** Exercise instructions **
List every country that the text on living and working in an emerging economy, found below, names as a source of the alumni's experience.
[[ Selected text, beginning ]]
As an alumna of the Monterey Institute MPA program, I can’t begin to count the number of experiences my colleagues and I have shared about being a development practitioner including “how to cope” and “methods for success”.

I decided to enlist the help of fellow FMS and Monterey Institute alumni to give our fellows advice for living and working in the developing world. Their collective advice stems from experience in Nigeria, Cameroon, Rwanda, Peru, Ecuador, Philippines, and India.

Tips for Living and Working in an Emerging Economy

  1. Talk to your taxi driver!  They have some of the best suggestions for local places to check out and more generally just some great stories about life.
  2. Get close to a family or two, especially if you’re in a more rural area.  This will give you so much more insight than just hanging with the expat crew.  Have meals with these people a lot.  They will also look out for you.
  3. Invest in a good fan that oscillates, embrace crowded bus rides, and keep a good sense of humor.
[[ Selected text, end ]]
[[ Information, beginning ]]
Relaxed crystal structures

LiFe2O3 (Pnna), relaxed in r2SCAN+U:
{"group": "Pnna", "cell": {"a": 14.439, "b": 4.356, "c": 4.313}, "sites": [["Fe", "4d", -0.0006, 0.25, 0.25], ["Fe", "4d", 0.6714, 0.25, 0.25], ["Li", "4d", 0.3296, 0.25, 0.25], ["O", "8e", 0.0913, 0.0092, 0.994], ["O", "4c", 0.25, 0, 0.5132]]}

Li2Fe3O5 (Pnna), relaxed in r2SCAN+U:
[[ Information, end ]]
[[ Information, beginning ]]
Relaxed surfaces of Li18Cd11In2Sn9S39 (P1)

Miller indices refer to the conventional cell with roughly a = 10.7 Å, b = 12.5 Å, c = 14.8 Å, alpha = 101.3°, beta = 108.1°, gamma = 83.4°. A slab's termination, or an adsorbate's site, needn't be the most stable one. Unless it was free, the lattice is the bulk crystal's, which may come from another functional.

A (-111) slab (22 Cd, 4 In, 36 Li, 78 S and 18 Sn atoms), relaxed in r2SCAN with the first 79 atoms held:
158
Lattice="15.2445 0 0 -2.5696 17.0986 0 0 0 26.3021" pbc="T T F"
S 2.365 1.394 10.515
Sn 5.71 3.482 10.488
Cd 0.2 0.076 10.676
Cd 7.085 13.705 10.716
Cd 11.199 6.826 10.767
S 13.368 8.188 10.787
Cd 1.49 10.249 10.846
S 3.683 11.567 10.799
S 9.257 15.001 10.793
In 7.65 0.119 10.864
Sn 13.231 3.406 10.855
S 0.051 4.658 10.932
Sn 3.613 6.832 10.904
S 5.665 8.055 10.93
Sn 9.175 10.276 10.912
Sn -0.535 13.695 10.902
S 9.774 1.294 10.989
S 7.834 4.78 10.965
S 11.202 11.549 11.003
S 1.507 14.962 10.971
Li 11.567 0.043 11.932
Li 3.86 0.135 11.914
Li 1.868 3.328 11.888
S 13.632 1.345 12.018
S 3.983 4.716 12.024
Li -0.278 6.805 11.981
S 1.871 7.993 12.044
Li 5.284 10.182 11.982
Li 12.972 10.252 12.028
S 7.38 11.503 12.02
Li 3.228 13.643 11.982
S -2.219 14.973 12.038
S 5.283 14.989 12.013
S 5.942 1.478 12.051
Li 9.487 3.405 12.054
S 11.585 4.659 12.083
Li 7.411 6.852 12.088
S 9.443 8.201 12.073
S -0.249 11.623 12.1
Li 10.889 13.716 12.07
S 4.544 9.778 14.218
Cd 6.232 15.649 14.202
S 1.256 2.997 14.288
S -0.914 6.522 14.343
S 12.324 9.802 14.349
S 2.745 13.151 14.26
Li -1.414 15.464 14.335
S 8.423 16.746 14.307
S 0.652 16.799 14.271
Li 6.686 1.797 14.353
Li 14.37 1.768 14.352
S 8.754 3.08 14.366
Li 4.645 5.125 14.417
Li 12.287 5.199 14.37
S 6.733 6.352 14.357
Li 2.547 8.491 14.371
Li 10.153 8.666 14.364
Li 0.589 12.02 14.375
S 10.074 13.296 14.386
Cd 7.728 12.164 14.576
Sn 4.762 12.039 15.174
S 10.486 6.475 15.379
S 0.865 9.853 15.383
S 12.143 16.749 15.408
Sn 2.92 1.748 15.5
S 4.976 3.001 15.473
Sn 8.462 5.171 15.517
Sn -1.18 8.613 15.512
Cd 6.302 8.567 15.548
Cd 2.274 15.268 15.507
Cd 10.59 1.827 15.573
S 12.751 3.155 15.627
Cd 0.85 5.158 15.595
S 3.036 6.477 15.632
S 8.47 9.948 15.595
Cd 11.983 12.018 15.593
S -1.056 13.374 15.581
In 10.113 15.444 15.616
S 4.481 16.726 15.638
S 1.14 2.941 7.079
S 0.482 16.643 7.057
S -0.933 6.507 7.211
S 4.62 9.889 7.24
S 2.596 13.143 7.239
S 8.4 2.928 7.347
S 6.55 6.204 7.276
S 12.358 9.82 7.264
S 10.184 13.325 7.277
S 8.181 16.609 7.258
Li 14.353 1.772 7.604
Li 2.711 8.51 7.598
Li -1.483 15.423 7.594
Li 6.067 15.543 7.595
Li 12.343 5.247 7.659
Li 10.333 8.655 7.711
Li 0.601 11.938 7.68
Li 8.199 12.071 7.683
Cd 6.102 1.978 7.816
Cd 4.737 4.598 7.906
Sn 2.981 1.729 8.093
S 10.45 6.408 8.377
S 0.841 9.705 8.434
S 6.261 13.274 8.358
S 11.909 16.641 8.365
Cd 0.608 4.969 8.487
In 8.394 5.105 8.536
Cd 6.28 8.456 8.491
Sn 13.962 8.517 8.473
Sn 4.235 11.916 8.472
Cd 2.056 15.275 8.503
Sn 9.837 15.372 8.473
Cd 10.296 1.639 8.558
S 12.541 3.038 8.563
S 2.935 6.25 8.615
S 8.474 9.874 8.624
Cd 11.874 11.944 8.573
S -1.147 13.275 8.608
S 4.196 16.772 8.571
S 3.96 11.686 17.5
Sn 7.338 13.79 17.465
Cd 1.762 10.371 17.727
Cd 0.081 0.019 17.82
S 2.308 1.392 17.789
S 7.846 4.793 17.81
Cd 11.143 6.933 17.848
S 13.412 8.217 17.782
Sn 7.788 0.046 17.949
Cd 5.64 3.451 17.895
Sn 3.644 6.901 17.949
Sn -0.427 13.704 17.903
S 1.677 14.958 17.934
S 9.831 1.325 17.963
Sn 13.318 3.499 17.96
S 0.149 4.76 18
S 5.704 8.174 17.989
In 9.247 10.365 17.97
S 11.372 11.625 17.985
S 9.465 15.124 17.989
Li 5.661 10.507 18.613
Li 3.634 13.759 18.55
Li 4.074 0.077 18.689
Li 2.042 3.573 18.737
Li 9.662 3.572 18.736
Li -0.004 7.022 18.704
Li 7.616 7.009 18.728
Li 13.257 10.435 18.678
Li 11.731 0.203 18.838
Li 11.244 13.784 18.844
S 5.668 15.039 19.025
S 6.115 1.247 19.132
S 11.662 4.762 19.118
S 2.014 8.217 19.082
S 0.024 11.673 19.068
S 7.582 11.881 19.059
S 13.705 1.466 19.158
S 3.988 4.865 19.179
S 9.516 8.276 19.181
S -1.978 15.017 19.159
[[ Information, end ]]
[[ Information, beginning ]]
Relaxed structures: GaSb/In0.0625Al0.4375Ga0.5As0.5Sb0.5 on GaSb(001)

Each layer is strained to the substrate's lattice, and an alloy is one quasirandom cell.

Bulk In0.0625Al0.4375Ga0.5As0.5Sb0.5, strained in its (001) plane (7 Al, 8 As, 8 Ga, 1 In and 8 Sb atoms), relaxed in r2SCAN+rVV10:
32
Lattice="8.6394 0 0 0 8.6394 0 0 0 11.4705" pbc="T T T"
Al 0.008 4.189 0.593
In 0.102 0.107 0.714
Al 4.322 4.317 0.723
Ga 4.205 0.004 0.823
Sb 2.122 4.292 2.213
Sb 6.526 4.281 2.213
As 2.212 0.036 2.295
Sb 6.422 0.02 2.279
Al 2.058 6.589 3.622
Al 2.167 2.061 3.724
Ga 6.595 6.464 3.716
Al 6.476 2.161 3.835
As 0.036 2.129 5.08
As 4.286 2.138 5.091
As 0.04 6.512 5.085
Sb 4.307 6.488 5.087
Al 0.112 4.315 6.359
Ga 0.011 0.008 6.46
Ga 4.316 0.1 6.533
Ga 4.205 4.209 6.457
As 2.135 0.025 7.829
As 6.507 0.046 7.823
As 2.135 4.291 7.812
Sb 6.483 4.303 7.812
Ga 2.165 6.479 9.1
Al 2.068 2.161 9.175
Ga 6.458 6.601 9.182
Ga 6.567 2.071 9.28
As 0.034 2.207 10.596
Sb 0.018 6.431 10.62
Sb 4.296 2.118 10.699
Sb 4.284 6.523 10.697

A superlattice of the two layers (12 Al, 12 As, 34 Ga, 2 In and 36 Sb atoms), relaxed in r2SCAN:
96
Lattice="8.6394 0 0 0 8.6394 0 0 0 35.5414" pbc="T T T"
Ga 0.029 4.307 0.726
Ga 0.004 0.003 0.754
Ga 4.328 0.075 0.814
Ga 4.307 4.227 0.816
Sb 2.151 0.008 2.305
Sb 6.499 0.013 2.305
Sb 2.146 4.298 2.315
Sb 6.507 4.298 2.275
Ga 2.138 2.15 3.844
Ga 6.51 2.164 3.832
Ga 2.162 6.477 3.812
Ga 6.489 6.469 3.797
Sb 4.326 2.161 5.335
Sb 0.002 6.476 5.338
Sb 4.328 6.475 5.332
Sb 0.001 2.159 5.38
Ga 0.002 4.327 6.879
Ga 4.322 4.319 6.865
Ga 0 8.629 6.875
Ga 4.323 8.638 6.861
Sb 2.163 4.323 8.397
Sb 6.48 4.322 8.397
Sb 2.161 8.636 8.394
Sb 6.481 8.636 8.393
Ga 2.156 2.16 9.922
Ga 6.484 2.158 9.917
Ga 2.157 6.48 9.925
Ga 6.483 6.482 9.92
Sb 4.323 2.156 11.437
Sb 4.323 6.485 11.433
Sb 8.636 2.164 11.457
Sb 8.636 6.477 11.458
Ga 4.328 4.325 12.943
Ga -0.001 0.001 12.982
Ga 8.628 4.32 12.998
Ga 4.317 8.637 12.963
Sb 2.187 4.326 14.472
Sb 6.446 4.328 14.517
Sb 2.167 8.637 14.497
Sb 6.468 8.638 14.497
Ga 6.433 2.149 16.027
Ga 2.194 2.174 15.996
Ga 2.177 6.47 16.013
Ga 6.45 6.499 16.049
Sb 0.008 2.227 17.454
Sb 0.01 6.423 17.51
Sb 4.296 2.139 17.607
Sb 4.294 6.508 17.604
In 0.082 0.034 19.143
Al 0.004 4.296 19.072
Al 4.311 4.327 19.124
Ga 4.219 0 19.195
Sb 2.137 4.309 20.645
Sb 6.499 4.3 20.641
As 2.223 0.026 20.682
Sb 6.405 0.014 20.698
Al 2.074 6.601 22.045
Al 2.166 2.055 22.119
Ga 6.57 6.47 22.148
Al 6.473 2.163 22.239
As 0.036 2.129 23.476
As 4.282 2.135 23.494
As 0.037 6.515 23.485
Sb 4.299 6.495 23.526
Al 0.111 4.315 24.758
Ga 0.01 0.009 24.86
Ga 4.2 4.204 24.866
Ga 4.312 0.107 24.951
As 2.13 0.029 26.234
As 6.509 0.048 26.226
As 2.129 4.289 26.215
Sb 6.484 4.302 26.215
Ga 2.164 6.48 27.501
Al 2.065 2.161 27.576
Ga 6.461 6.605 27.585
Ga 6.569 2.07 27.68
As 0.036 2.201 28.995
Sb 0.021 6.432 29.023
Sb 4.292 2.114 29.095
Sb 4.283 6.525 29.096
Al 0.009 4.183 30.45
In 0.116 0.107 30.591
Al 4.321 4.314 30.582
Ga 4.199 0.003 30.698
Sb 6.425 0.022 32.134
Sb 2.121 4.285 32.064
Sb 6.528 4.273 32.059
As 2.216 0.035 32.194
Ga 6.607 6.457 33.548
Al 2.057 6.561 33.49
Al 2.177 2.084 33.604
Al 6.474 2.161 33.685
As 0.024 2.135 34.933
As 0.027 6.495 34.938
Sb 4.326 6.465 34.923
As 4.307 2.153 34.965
[[ Information, end ]]
** Response **
Nigeria, Cameroon, Rwanda, Peru, Ecuador, Philippines, and India